When I would be on site painting, there was a wave of peace that would wash over me, a zone I would fall into that I had never experienced before. Not only did I love working with my man and not being behind a desk all day, but it began to be almost a moving meditation. A one pointed focus each day that allowed all the other mountains I had been carrying to fall away. So thats what I did, I painted. I taught yoga. I practiced giving myself time to continue to heal. To work through what I had just been through. That I was given a second chance at this life thing. For the record, being in this practice of healing and moving through is scary, scary beyond words. It is messy. It is challenging, that is, from what I have been told, is how a person knows that they are actually healing.
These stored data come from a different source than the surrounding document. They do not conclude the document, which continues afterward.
First-principles data

With DFT-HSE06, we obtain for tetragonal GeO4Si (space group I-4) a calculated Eg^dir of 6.83 eV and a calculated band gap with SOC of 6.74 eV.

With DFT-r2SCAN, we obtain for the (001) surface plane of tetragonal YFe2Ge2 (yttrium iron germanide) (space group I4/mmm) (remark: on the Y side of (001), next to Y) a r2SCAN energy of H2O fragments coadsorbed on neighboring sites of -2.10 eV.

Calculations on Ca2Rh3Sb (space group R-3m) with DFT-PBEsol yield an atomic volume of 18.6 Å3/atom.

With r2SCAN+rVV10, we obtain for Mg3VIn8Sn4As16 (space group Cm) an atomic volume of 27.6 Å3/atom.

With DFT-r2SCAN, we obtain for MnP-type PRu an atomic volume of 13.5 Å3/atom.

Calculations on tetragonal TiRh2Cu intermetallic (space group P4/mmm) with the RPA on formation and cohesion (on r2SCAN's orbitals) (remark: from hcp Ti) yield a formation energy in the random phase approximation of -0.52 eV/atom.

Calculations on cubic Ba8Ca7Mo8O48Sr8Zn (space group F-43m) with DFT-HSE06 yield a calculated band gap with SOC of 3.40 eV.

Calculations on triclinic AlCa10O50Si10TaTi8 (space group P-1) with r2SCAN+U yield a bulk modulus B0 of 135 GPa.

Calculations on the (10-14) surface plane of hexagonal Ba4Ta2O9 (barium tantalum oxide) (space group P63/m) with r2SCAN+rVV10 yield a semilocal EA of 1.09 eV and a semilocal ionisation potential IP = E_vac − EV of 5.65 eV.

Calculations on BaLa4O6 (space group Cmcm) with DFT-r2SCAN yield a ΔEf of -3.24 eV/atom.

Calculations on KFeP (space group P4/nmm) with r2SCAN+rVV10 yield a calculated energy band gap of 0.41 eV.

With DFT-r2SCAN, we obtain for monoclinic Sr7Cu16TiO24 (strontium copper titanium oxide) (space group Cm) a modulus of rigidity of 43 GPa and a Young's modulus (Y) of 114 GPa.

Calculations on monoclinic Bi15ScO24 (bismuth scandium oxide) (space group Pm) with DFT-r2SCAN yield a vertical energy gap from the conduction band edge to the next band up of 0.51 eV, a closest approach in energy of the top valence band to the next lower band around the VBM of 0.01 eV, a mh* along the lightest direction of 2.71 m₀, a highest hole effective mass in any crystal direction of 4.55 m₀, an absolute VBM offset between spin channels of 0.00 eV and an energy separation between the highest and second-highest valence bands at the VBM k-point of 0.05 eV.

In experiments on NTi (Fm-3m), the volume is 9.49 Å³/atom (diffraction). Calculations on rocksalt NTi (space group Fm-3m) with MS2 yield an atomic volume of 9.4 Å3/atom.

When Na2In2GeSe6 (Cc) is measured, the volume is 28.33 Å³/atom (293 K, diffraction). With DFT-r2SCAN, we obtain for Na2In2GeSe6 (space group Cc) an atomic volume of 29.3 Å3/atom.

Calculations on hexagonal Sc3Co2In4 intermetallic (space group P-6) with DFT-r2SCAN (remark: the magnetic order is undecided) yield a maximum local magnetic moment of 1.10 μ_B, a saturation magnetization of 0.04 T, a magnitude of the spin polarization at the Fermi level of 35 % and a magnetic energy difference ΔE = E_other − EFM (lowest-energy other order) of -15 meV per magnetic atom.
Simulation summary

Cd<sub>2</sub>HgZnTe<sub>4</sub> (space group P3m1, no. 156) (+2.25% shear strain between [0001] and [11-20]) was studied in HISS (remark: without LO-TO splitting), where its ω<sub>max</sub>(Γ) equals 183 cm-1. Within HSE06 hybrid DFT, Sr<sub>2</sub>Sn<sub>4</sub>Sb<sub>3</sub>As (space group Cm, no. 8) is found to have a formation energy from the elements of -0.49 eV per atom. Sn<sub>4</sub>Si<sub>3</sub>C (space group P3m1, no. 156) (+2.25% biaxial strain in the (0001) plane) was studied in GFN1-xTB (tight binding), where its average volume per atom equals 23.8 A^3/atom. SrCu<sub>2</sub> (space group P6/mmm, no. 191) (on the lattice of SrZn2) was studied in DFT-LDA, where its lowest zone-center optical phonon frequency (negative if imaginary) equals 120.2 cm-1. Within DFT-LDA, Ba3Se2Te (space group P-3m1) is found to have a compression modulus of 41 GPa. Within DFT (PBEsol), Y<sub>4</sub>Au<sub>3</sub>Li (space group P4/mmm, no. 123) (+2.4% biaxial strain in the (001) plane, other dimensions held) is found to have a DOS within ~0.2 eV of E<sub>F</sub> of 0.698 states/eV per atom, a strain energy of 12.84 meV/atom and an average in-plane normal stress (+ tensile, − compressive) of 3.574 GPa. Ga<sub>3</sub>P<sub>2</sub>As (space group C222, no. 21) was studied in DFT (PBEsol), where its average volume per atom equals 20.9 A^3/atom. CdSnPAs (space group I212121) (-2% biaxial strain in the (100) plane) was studied in DFT (PBEsol), where its lowest zone-center optical phonon frequency (negative if imaginary) equals 43.29 cm-1. In2AlGaSe4 (space group P1) (-0.8% biaxial strain in the (001) plane) was studied in r2SCAN meta-GGA, where its average volume per atom equals 27.7 A^3/atom. Cu2TiS3 (space group C2/m) was studied in HSE06 hybrid DFT, where its mean distance d<sub>avg</sub> of the 9 nearest atoms from the Ti site equals 2.593 Å. Within DFT (PBEsol), GaAl5N5P (space group P3m1) is found to have a formation energy from the elements of -1.09 eV per atom. Within DFT (PBEsol), BaInSi2Ge (space group Imm2) is found to have a lowest zone-center optical phonon frequency (negative if imaginary) of 57.29 cm-1.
Task: estimate the r²SCAN+rVV10 result for Na2RuI6 in R-3.
Answer: G_VRH 7.38 GPa, isotropic Young's modulus in the Voigt–Reuss–Hill (VRH) scheme 18.96 GPa, c11 27.58 GPa, c12 12.31 GPa, c13 8.52 GPa and c33 20.81 GPa

Task: estimate the rVV10 result for MgGa2Se4 in R-3m (on the lattice of MgAl2Se4) (remark: doubtful: the gap is so narrow that the bands may be crossed or inverted).
Answer: theoretical direct band gap 0.047 eV
As measured, unstrained MgGa2Se4 (R-3m) has a band gap of 2.2 eV (290 K, optical absorption).

Task: estimate the r2SCAN result for Ga4NP2Sb in P3m1 (under uniaxial strain of +1% in the [1-100] direction).
Answer: cell volume per atom 20 Å^3/atom

Task: estimate the HSE06 result for Nb2N (diniobium nitride) in P6_3/mmc (fixed Mo2N cell).
Answer: theoretical bandgap energy 0.0 eV
Experimentally, unstrained Nb2N (phase not stated) has a band gap of 0 eV (a metal, no gap).

Task: estimate the HSE06 result for TiNb2CN2 in P3m1.
Answer: c33 808.3 GPa, c44 102.9 GPa, largest atomic spin magnetic moment 0.383 μB, Poisson's ratio (Voigt–Reuss–Hill average) 0.264, polycrystalline longitudinal sound velocity 8.599 km s⁻¹ and speed of sound (shear waves, polycrystal) 4.871 km s⁻¹

Task: estimate the r²SCAN+D3(BJ) result for BaBi2O4 in C2/m (under 6 GPa).
Answer: frequency of the lowest Γ-point optical mode (negative values denote imaginary frequencies) 44.05 1/cm

Q: What does HSE06 give for ScTeSe in Cm?
A: The cell volume per atom is 28 Å^3/atom.

Q: What does PBEsol give for Al2InGa2As5 in Cm?
A: The heat of formation is -0.3 eV/atom.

2019 turned into the year of the cocoon. Where I went inside myself to plant the seeds of who I am on the other side of it all. To start to organize everything that has gone down in this decade that is now winding to a close. The loss, the love, the wins, the losses, the adventures & travel, the excitement and let downs. The 10 years packed full of living. I must acknowledge though, that I am, just like you, faking it. I have deduced though, through what some would argue is too much self reflection, that this next chapter requires me to start writing again. To kick my fear straight in the dick and put myself out there. To share my stories of life. So I start now, on the eve of my 40th trip around the sun, to write again. To tell my stories and observations with the intention that I might connect with others out there needing their own connection to help them through their own life adventures.

Ive said it before and I am sure I will again and again, none of us know what we are doing. There is no manual. There really are no rules to how we can design our lives. As long as we continue to strive towards our own authenticity and to create large areas of healing within ourselves.